Response by Bass Rogue - Dated 5/27/1998

    A Carolina rig is designed for floating worms and lizards where the little plastic critters appear to swim up off the bottom where most Texas rigs tend to hang. Picture this: a 2/0 or 3/0 worm hook attached to an 18-inch leader attached to a swivel attached to your fishing line. Now, before you attach the swivel to your fishing line, slip a 1/2 to 1 oz. weight and a 1/4 to 3/8-inch plastic or glass bead onto the line. In other words, the weight and bead will be above the swivel and free to slide up your line. The final order of components should be line, weight, bead, swivel, leader and hook.

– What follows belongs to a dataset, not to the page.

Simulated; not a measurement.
{"formula": "KAg2PS4", "space_group": "I-42m", "property": "the gap and the moments in a hybrid functional", "method": {"name": "a hybrid functional, starting from the crystal as relaxed in r²SCAN", "program": "dft", "settings": {"hybrid": "r2SCAN0"}, "run_in": "r²SCAN0", "as_run": ["The DFT code calculated the crystal as relaxed in r²SCAN, with no atom moved, in r²SCAN0, which has 25% exact exchange at every range, with the rest of exchange and correlation from r²SCAN."], "in_general": "Bands and any moments are made self-consistent in the hybrid from the ground state's magnetic order, with atoms held and without spin–orbit coupling. The less a crystal screens, the more exact exchange it needs. In our tests against 125 nonmagnetic solids' measured gaps, HSE06 was mostly nearer where PBE0 gave under 5 eV, which averaged 0.5 too wide. PBE0 was nearer above. Beyond 6.5 eV both fell short. The DFT code gives the levels and the moments, and our own scripts find the band edges among them."}, "notes": ["The DFT code calculated the crystal as relaxed in r²SCAN, with no atom moved, in r²SCAN0, which has 25% exact exchange at every range, with the rest of exchange and correlation from r²SCAN."], "structure": {"cell": {"a": 6.632, "c": 8.247}, "sites": [["K", "2a", 0, 0, 0], ["Ag", "4d", 0, 0.5, 0.25], ["P", "2b", 0, 0, 0.5], ["S", "8i", 0.1813, 0.1813, 0.3601]], "relaxed_in": "r²SCAN", "starting_structure": "a measured one from the Crystallography Open Database"}, "values": {"band_gap_by_r²SCAN0_in_eV": 3.25}, "notes_on_the_results": {"notes": ["Band gap (r²SCAN0): 3.25 eV, indirect, from the zone-boundary point k = (0, 0, 1) to Γ. The least direct gap is 3.68 eV, at the zone-boundary point k = (0, 0, 1). r²SCAN's own gap is 1.61 eV, and its least direct gap is 2.08 eV. Here k is in the reciprocal axes of the conventional cell."]}, "run_times": {"this_calculation": ["r²SCAN0 single point with band energies (8 atoms, 75 k-points, bands at 3 k-points): 41 s on 16 vCPUs (Intel Xeon)."]}}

    When you fish the Carolina rig, you pull the weight along the bottom to cause a disturbance there. You also make a clacking sound by twitching your rod tip to make the weight bang against the glass bead (the bead protects the knot at the swivel). This should attract big bass which will see your floating plastic trailing behind the disturbance and sound. The concept here is the bass will sneak up on the plastic critter which is sneaking up on something hugging the bottom.

    The leader should be a lesser strength than the line. If the hook gets hung up, and you have to break something, the leader will give out before the line. That way, you'll lose the hook and plastic, but you'll save the weight, bead and swivel. The length of the leader should also be adjusted so the plastic floats just over the tops of the weed cover on the bottom.